[-empyre-] art games pre computers

Julian Oliver julian at selectparks.net
Wed Mar 19 04:07:30 EST 2008

..on or around Tue, Mar 18, 2008 at 07:42:42AM -0700, Jason Nelson said:
> this might have already been covered in this conversation, and I am sure
>   there are ample materials already available, but it might be useful to discuss
>   art games created prior to computer based games. 
>   my reasoning: I'm curious if the majority of 'art games' or whatever you want
>   to call them, were created post computing era. certainly there are examples
>   of pre computing era "games created by artists as artworks", and there are
>   many created now without any code involved.  but is there a connection between
>   the increase in "games created by artists" and the wide spread use of computers?
>   if so, why might this be the case?
>   is it a distribution issue?  meaning did many artists adjust board games in the 40s,
>   but then not have the capital to reproduce them?  and the net has simply opened
>   the availability?   or is there something in computer games that has sparked artists?
>   what is that?
>   if this is common knowledge to everyone else or already covered here....then simple
>   references would help....

i like too many of the Fluxus games to begin a list. a good reference
point however would be the Gilbert and Lila Silverman Fluxus collection.
it has around 70 Fluxus games, some of which are pretty widely known as
artistic games, albeit not as early as the games of Duchamp. AFAIK the
biggest exhibition of Fluxus games was at the Massachusettes Museum of
Contemporary Art (MASSMOCA) in 2001. it featured Rube Goldberg like
games through to puzzles and board-games without grids.

of note is an interesting irony pointed out by Celia Pearce, a (video)game
theorist at Georgia Tech:

There is deep and tragic irony in going to an exhibition of Fluxus
artifacts#. Objects whose entire purpose was to elicit play exist now
only as the corpses of their former selves, trapped in a "Mausoleum"
within the object-centric commodity-based world of Art with a capital

my 2 bits,


>   cheers, Jason
> Jim Andrews <jim at vispo.com> wrote:
>   Here's a book of essays edited by Andy Clarke and Grethe Mitchell called
> Videogames and Art:
> http://www.press.uchicago.edu/cgi-bin/hfs.cgi/00/226001.ctl
> Among other essays, this includes "Videogames as Literary Devices" by me.
> Which looks at
> The Intruder, Natalie Bookchin
> Viewing Axolotls, Regina Celia Pinto
> Pac Mondrian, Neil Hennessey & friends
> Arteroids, Jim Andrews
> The essay looks at the various degrees of subordination of game to art in
> these four pieces.

» TASKS AND EXERCISES
- a) Using the email exchange on art games, explain in one to three sentences why Celia Pearce finds irony in going to an exhibition of Fluxus artifacts.
- b) According to the email exchange on art games, around how many Fluxus games does the Gilbert and Lila Silverman Fluxus collection have?

» DATA SECTION

Calculated properties

| compound | symmetry | case | functional | remark | result | experiment |
|---|---|---|---|---|---|---|
| TiVO4 | Cmmm | (010) surface, 6.6 Å film | GGA-PBE | - | largest spin moment on one atom 0.756 μB | - |
| ScZrCu2 | P4/mmm | (110) surface, 4.5 Å film | GGA-PBEsol | - | surface energy 1.57 J/m2 | - |
| RuSeTe | Pmn21 | (100) surface, 5.9 Å film | GGA-PBE | - | work function 4.76 eV | - |
| orthorhombic Mg3AsP | Cmme | - | PW91 | doubtful: the cell and its end members may not have kept one structure | energy of mixing from Mg3P2 and Mg3As2 in the Pn-3m structure 1.511 meV/atom | - |
| rhombohedral YbBaPBr (11-20) | R3m | 8.9 Å thin film | GGA-PBE | - | surface energy 0.57 J/m2 | - |
| monoclinic AuPt3La2Si4 | C2 | neutral interstitial N atom, 30-atom supercell | AM05 | - | density of states within about 0.4 eV of the Fermi level 0.390 states/eV per atom | - |
| BiSbSe3 | - | two-dimensional (2D) nanosheet | revPBE+D3(BJ) | - | electron affinity 4.96 eV | - |
| BiSbTe3 | - | Sn atom occupying a Sb lattice site in a sheet, on 1 of 4 sublattice sites | PW91 | doubtful: the moment doesn't fit the electron count, so bands are partly filled on this k-mesh | net spin moment of the cell 0.772 μB; largest spin moment on one atom 0.102 μB | - |
| trigonal ordered Ta0.5Nb0.5S1.5Se0.5 | P3m1 | Sb atom occupying a Nb lattice site, on 1 of 4 sublattice sites | PBE+D3(BJ) | - | density of states within about 0.4 eV of the Fermi level 0.530 states/eV per atom | - |
| monoclinic ordered Sc0.6In0.4N | C2/m | neutral missing N atom (next to 4 In and 2 Sc), 30-atom supercell, referenced to the pure elements | PET-OMAD-S (machine-learned potential) | - | formation energy 1.71 eV | - |
| α-ZrSi | Pnma | (001) surface, 10.6 Å film | SevenNet-0 (machine-learned potential) | - | surface energy 2.11 J/m2 | - |
| orthorhombic AuCa2N | Cmcm | - | WC | - | formation energy -1.00 eV/atom | - |
| orthorhombic MoTiSi4 (110) | F222 | 8.0 Å thin film | GGA-PBEsol | - | density of states within about 0.2 eV of the Fermi level 0.494 states/eV per atom | - |
| orthorhombic GeSi2 | Imm2 | neutral missing Ge atom, 30-atom supercell | r²SCAN | - | mean outward shift of the defect site's first shell of neighbours -0.261 Å; largest shift of a host atom 0.485 Å | - |
| tetragonal Sn5Li2 | P4/mbm | Bi atom occupying a Sn lattice site (site 2 of 2), with 10% bismuth | r²SCAN | doubtful | density of states within about 0.4 eV of the Fermi level 0.294 states/eV per atom | - |
| monoclinic W2NbS4Se2 | Cm | I atom occupying a S lattice site (site 3 of 4), on 1 of 12 sublattice sites | r²SCAN | - | density of states within about 0.4 eV of the Fermi level 0.217 states/eV per atom | - |
| rock-salt TiN | Fm-3m | (110) surface, 17.8 Å film | GGA-PBE | doubtful: it includes the strain energy of another functional's geometry | surface energy 2.65 J/m2 | - |
| hexagonal Hg3Li (0001) | P63/mmc | 7.2 Å thin film | r²SCAN | - | distance between the film's outermost nuclei 5.166 Å | - |
| Cs3Rb3Cl3I2Br | Cmm2 | - | GGA-PBE | - | mean electron effective mass 0.32 m_e | - |
| ε-lutetium(III) sulfide (0001) | - | 12.0 Å thin film | AM05 | - | ionization energy 6.90 eV | - |
| Ge2SiN4 | R3m | neutral Si vacancy (4-fold site), 28-atom cell, from the pure elements | GGA-PBE | - | formation energy 9.31 eV | - |
| beta-trisilicon tetranitride (0001) | P63/m | 5.8 Å thin film | GGA-PBEsol | - | ionization energy 6.23 eV | - |
| AgIn | C2/m | (100) surface, 7.2 Å film | r²SCAN | - | density of states within about 0.2 eV of the Fermi level 0.319 states/eV per atom | - |
| diamond cubic elemental silicon (111) | - | H-terminated 9.5 Å slab | GGA-PBE | - | ionization energy 4.84 eV | - |
| cubic AuAg3Mg4 | Im-3m | Sn atom occupying a Mg lattice site, on 1 of 16 sublattice sites | r²SCAN | - | substitution energy 0.62 eV | - |
| calcium dibromide | - | neutral missing Br atom in a sheet, 36-atom supercell | PBE+D3(BJ) | doubtful | ionization energy 4.48 eV | - |
| orthorhombic TiHfN | Cmmm | Fe atom occupying a Ti lattice site, on 1 of 8 sublattice sites | WC | - | density of states within about 0.4 eV of the Fermi level 0.537 states/eV per atom; spin polarisation near the Fermi level 3.06 %; net spin moment of the cell 1.632 μB; largest spin moment on one atom 1.578 μB | - |
| CrBr3 | R-3 | - | rev-vdW-DF2 | - | computed band gap 1.32 eV | optical gap = 1.48 eV (1.6 K, photoluminescence) |
| C49 zirconium disilicide | - | neutral missing Zr atom, 30-atom supercell | r²SCAN | - | density of states within about 0.4 eV of the Fermi level 0.228 states/eV per atom | - |
| orthorhombic NiTiSi (100) | Pnma | 6.1 Å thin film | PET-OMat-S (machine-learned potential) | - | surface energy 2.46 J/m2 | - |
| MgGeNSb | P3m1 | neutral Ge interstitial, 36-atom cell | DFT-LDA | - | density of states within about 0.4 eV of the Fermi level 0.144 states/eV per atom | - |
| tetragonal PtW | P4/mmm | - | GGA-PBEsol | - | computed band gap 0.00 eV | - |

Computed values

Task: estimate the DFT-r2SCAN result for zircon-type gadolinium vanadate.
Answer: magnetic moment per atom 0.00 μB per atom

Q: What does G0W0 from r2SCAN give for B20 RuGe?
A: The computed Eg,dir − Eg (G0W0, no excitonic effects) is 0.12 eV.

Task: estimate the DFT-r2SCAN result for Sc5O7 in C2/m.
Answer: mass per unit volume 4.27 g cm⁻³, decomposition energy (negative if stable) 57 meV per atom, atomisation energy per atom 7.03 eV per atom and DOS at EF 0.12 per eV per atom

Task: estimate the DFT-r2SCAN result for Pd3Au2Bi in P-3m1.
Answer: E_f -0.17 eV per atom

Task: estimate the DFT-r2SCAN result for Ti2Nb2C3 in C2/m.
Answer: average volume per atom 12.1 Å^3/atom

Measurements on Li2O (Fm-3m) find a volume of 8.19 Å³/atom (diffraction).
Task: estimate the r2SCAN+rVV10 result for Li2O in Fm-3m.
Answer: average volume per atom 8.0 Å^3/atom

Task: estimate the DFT-r2SCAN result for cadmium sulphate (CdSO4) in F-43m.
Answer: shear modulus 3 GPa and Young's modulus of elasticity 9 GPa

Task: estimate the DFT-r2SCAN result for a (023)-oriented Sc4ZnS2 surface in Cmcm.
Answer: surface energy σ 1.15 J/m²

Task: estimate the DFT-HSE06 result for CuAl3As2Se2 in P-4m2.
Answer: computed minimum direct band gap 2.03 eV and computed Eg (with SOC) 1.97 eV

Task: estimate the PBEsol+DMFT at 600 K with a fixed double counting, paramagnetic result for Hf2NiAs in P21/m.
Answer: band gap of the paramagnetic state from DMFT 0.0 eV, DMFT mass enhancement 1/Z 1.07, γ per formula unit (DMFT) 6.5 mJ/(mol K²), largest instantaneous local magnetic moment along one axis from DMFT 1.05 μB and largest screened local moment along one axis from paramagnetic DMFT 0.05 μB

Task: estimate the r2SCAN+DMFT at 600 K with a fixed double counting, paramagnetic result for Y2NiRu3 in R-3m.
Answer: band gap of the paramagnetic state from DMFT 0.0 eV, DMFT mass enhancement 1/Z 1.16, γ per formula unit (DMFT) 7.9 mJ/(mol K²), largest instantaneous local magnetic moment along one axis from DMFT 1.51 μB and largest screened local moment along one axis from paramagnetic DMFT 0.09 μB

Q: What does r2SCAN+DMFT at 600 K with a fixed double counting give for Fe2Ir in Cmcm?
A: The DMFT magnetic-ion character of the band-edge states (lesser of the two edge values, 0 if there is no gap or a broad band defines it) is 0.00 % and the mean long-time local moment on iron in dynamical mean-field theory is 2.28 μB.

In the lab, BaSi2 (Pnma) shows a volume of 29.03 Å³/atom (diffraction).
Task: estimate the DFT-r2SCAN result for orthorhombic barium disilicide.
Answer: average volume per atom 29.5 Å^3/atom

Q: What does AFQMC on cohesion (against r2SCAN+rVV10) give for Ca4Bi2O in I4/mmm?
A: The AFQMC correction to the cohesive energy is -0.34 eV per atom.

Task: estimate the DFT-HSE06 result for Cs3OBr in P63/mmc.
Answer: computed minimum direct band gap 2.88 eV

Q: What does DFT-r2SCAN give for a (103)-oriented Th2NiZnGe2 surface in Pmm2?
A: The surface energy σ is 1.39 J/m².

Q: What does DFT-r2SCAN give for ordered Hf0.75Ti0.25N in R-3m?
A: The E_f is -1.88 eV per atom.

Task: estimate the r2SCAN+U result for TiTaO4 in I41md (gap: HSE06, wavelength: 589, thickness: 500).
Answer: computed Kane energy at the minimum direct band gap 0.00 eV

Q: What does DFT-HSE06 give for SrCaLa3AlO8 in Amm2?
A: The E_f is -3.20 eV per atom.

Q: What does DFT-r2SCAN give for Y3MgN in Imma?
A: The E_f is -0.83 eV per atom.

Task: estimate the r2SCAN+U result for TiV3O9 in Cc (remark: the magnetic order is undecided).
Answer: site magnetic moment (max.) 0.57 μB, saturation magnetic polarisation Js 0.058 T and energetic preference for ferromagnetism over the lowest-lying alternative ordering 1 meV per magnetic atom

Task: estimate the DFT-r2SCAN result for Rb2NaGaF6 in Fm-3m.
Answer: mass per unit volume 4.26 g cm⁻³, decomposition energy (negative if stable) -51 meV per atom and atomisation energy per atom 4.16 eV per atom

Q: What does DFT-r2SCAN give for a (110)-oriented V6NiGa surface in Pm-3?
A: The surface energy σ is 2.65 J/m².

Q: What does DFT-r2SCAN give for Fe2Co2Al in R-3m?
A: The E_f is -0.30 eV per atom.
{"formula": "CaCu5-type Ni5Yb", "case": "Co atom occupying a Ni lattice site (8-fold site), 1 of 30 replaced", "xc": "SOGGA", "remark": "4f moments left out", "average DOS within approximately ±0.4 eV of the Fermi level [states/eV per atom]": 1.438, "spin polarization ratio near the Fermi energy [%]": -38.88, "net spin magnetisation per cell [μ_B]": 13.89, "highest spin magnetic moment among all atomic sites [μ_B]": 1.607}
{"formula": "Hf7ZrN6", "sg": "Pm", "case": "neutral N vacancy (site 5 of 6), 28-atom cell", "xc": "HSE06 hybrid DFT", "average DOS within approximately ±0.4 eV of the Fermi level [states/eV per atom]": 0.276}
{"formula": "monoclinic AlV5", "sg": "C2/m", "xc": "HSE06 hybrid DFT", "average DOS within approximately ±0.4 eV of the Fermi level [states/eV per atom]": 0.608}
{"formula": "Li9Si2Ge", "sg": "Immm", "xc": "DFT (PBEsol)", "average DOS within approximately ±0.4 eV of the Fermi level [states/eV per atom]": 0.331, "formation energy referenced to the Fm-3m phases of Li3Ge and Li3Si [meV per atom]": 0.046}
{"formula": "monoclinic Mo6Ta5Zr", "sg": "C2/m", "case": "neutral missing Ta atom (site 3 of 3), 24 atoms per supercell", "xc": "r2SCAN+SOC", "average DOS within approximately ±0.4 eV of the Fermi level [states/eV per atom]": 0.954}
{"formula": "Sc2InSe", "sg": "R-3m", "xc": "r2SCAN meta-GGA", "average DOS within approximately ±0.4 eV of the Fermi level [states/eV per atom]": 0.479}
{"formula": "tetragonal Al8Mn4Ca", "sg": "I4/mmm", "xc": "HISS", "remark": "not the ground state; doubtful", "average DOS within approximately ±0.4 eV of the Fermi level [states/eV per atom]": 0.297}
{"formula": "orthorhombic Al3Pt5", "sg": "Pbam", "xc": "optB88-vdW", "average DOS within approximately ±0.4 eV of the Fermi level [states/eV per atom]": 0.290}
{"formula": "tetragonal VTa8", "sg": "I4/mmm", "case": "Sc atom occupying a Ta lattice site (14-fold site), 1 of 24 replaced", "xc": "HSE06 hybrid DFT", "average DOS within approximately ±0.4 eV of the Fermi level [states/eV per atom]": 1.132}
{"formula": "Sr2Pt4PdGa3", "sg": "P-4m2", "xc": "DFT (PBEsol)", "average DOS within approximately ±0.4 eV of the Fermi level [states/eV per atom]": 0.419}
{"formula": "trigonal Ni5Ru2Ge2Si2", "sg": "P3m1", "case": "Al atom occupying a Ni lattice site (next to 1 Ge, 3 Ni, 6 Ru and 4 Si), 1 of 15 replaced", "xc": "r2SCAN meta-GGA", "average DOS within approximately ±0.4 eV of the Fermi level [states/eV per atom]": 0.487}
{"formula": "cubic Ir3Cr", "sg": "Pm-3m", "case": "Ti atom occupying a Cr lattice site, 1 of 8 replaced", "xc": "HSE03", "average DOS within approximately ±0.4 eV of the Fermi level [states/eV per atom]": 0.569, "spin polarization ratio near the Fermi energy [%]": 34.40, "net spin magnetisation per cell [μ_B]": 10.44, "highest spin magnetic moment among all atomic sites [μ_B]": 2.928}
{"formula": "rock salt InP", "case": "Sn atom occupying a P lattice site, 1 of 27 replaced", "xc": "GAM", "remark": "doubtful", "average DOS within approximately ±0.4 eV of the Fermi level [states/eV per atom]": 0.423}
{"formula": "hexagonal PdTiGe", "sg": "P-62m", "xc": "v2-sregTM", "average DOS within approximately ±0.4 eV of the Fermi level [states/eV per atom]": 0.622}
{"formula": "Ba2AuSi", "sg": "R3m", "xc": "HSE06 hybrid DFT", "average DOS within approximately ±0.4 eV of the Fermi level [states/eV per atom]": 0.521}
{"formula": "hexagonal Zn2Sc", "sg": "P63/mmc", "case": "neutral missing Sc atom, 36 atoms per supercell", "xc": "DFT (PBEsol)", "average DOS within approximately ±0.4 eV of the Fermi level [states/eV per atom]": 0.775}
{"formula": "δ-Al3Pd2", "case": "Co atom occupying a Pd lattice site, 1 of 18 replaced", "xc": "HSE06 hybrid DFT", "remark": "doubtful: the average over energy may be far from the value at the Fermi level itself, and can even change the other way", "average DOS within approximately ±0.4 eV of the Fermi level [states/eV per atom]": 0.204}
{"formula": "ZrRhPdNi", "sg": "Pmmm", "case": "Zn substituting for Rh, 1 in 8", "xc": "N12", "average DOS within approximately ±0.4 eV of the Fermi level [states/eV per atom]": 0.676, "highest spin magnetic moment among all atomic sites [μ_B]": 0.000}
{"formula": "AuAg12Sn3", "sg": "Amm2", "case": "neutral Sn-on-Ag antisite (site 6 of 7), 32-atom cell", "xc": "r2SCAN meta-GGA", "average DOS within approximately ±0.4 eV of the Fermi level [states/eV per atom]": 0.268}
{"formula": "tetragonal Sc3Si2", "sg": "P4/mbm", "case": "neutral missing Sc atom (4-fold site), 30 atoms per supercell", "xc": "DFT-LDA", "average DOS within approximately ±0.4 eV of the Fermi level [states/eV per atom]": 0.926}
{"formula": "tetragonal Sn4Cu3AgNi8", "sg": "P4/mmm", "xc": "DFT (PBEsol)", "average DOS within approximately ±0.4 eV of the Fermi level [states/eV per atom]": 0.558}
{"formula": "1T-PtSe2", "case": "Ta atom occupying a Pt lattice site, 1 of 18 replaced", "xc": "r2SCAN+SOC", "average DOS within approximately ±0.4 eV of the Fermi level [states/eV per atom]": 0.262}
{"formula": "hexagonal Y2TeSe", "sg": "P63/mmc", "case": "I atom occupying a Se lattice site, 1 of 8 replaced", "xc": "OFR2", "average DOS within approximately ±0.4 eV of the Fermi level [states/eV per atom]": 0.434}
{"formula": "tetragonal SnSr2Sb2", "sg": "P4/mbm", "case": "neutral missing Sn atom, 30 atoms per supercell", "xc": "r2SCAN meta-GGA", "average DOS within approximately ±0.4 eV of the Fermi level [states/eV per atom]": 0.406}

» OUTPUTS IN ORDER
- a) The entire purpose of the objects was to elicit play. In the exhibition they exist only as the corpses of their former selves, trapped in a "Mausoleum" within the object-centric, commodity-based world of Art.

- b) It has around 70 Fluxus games.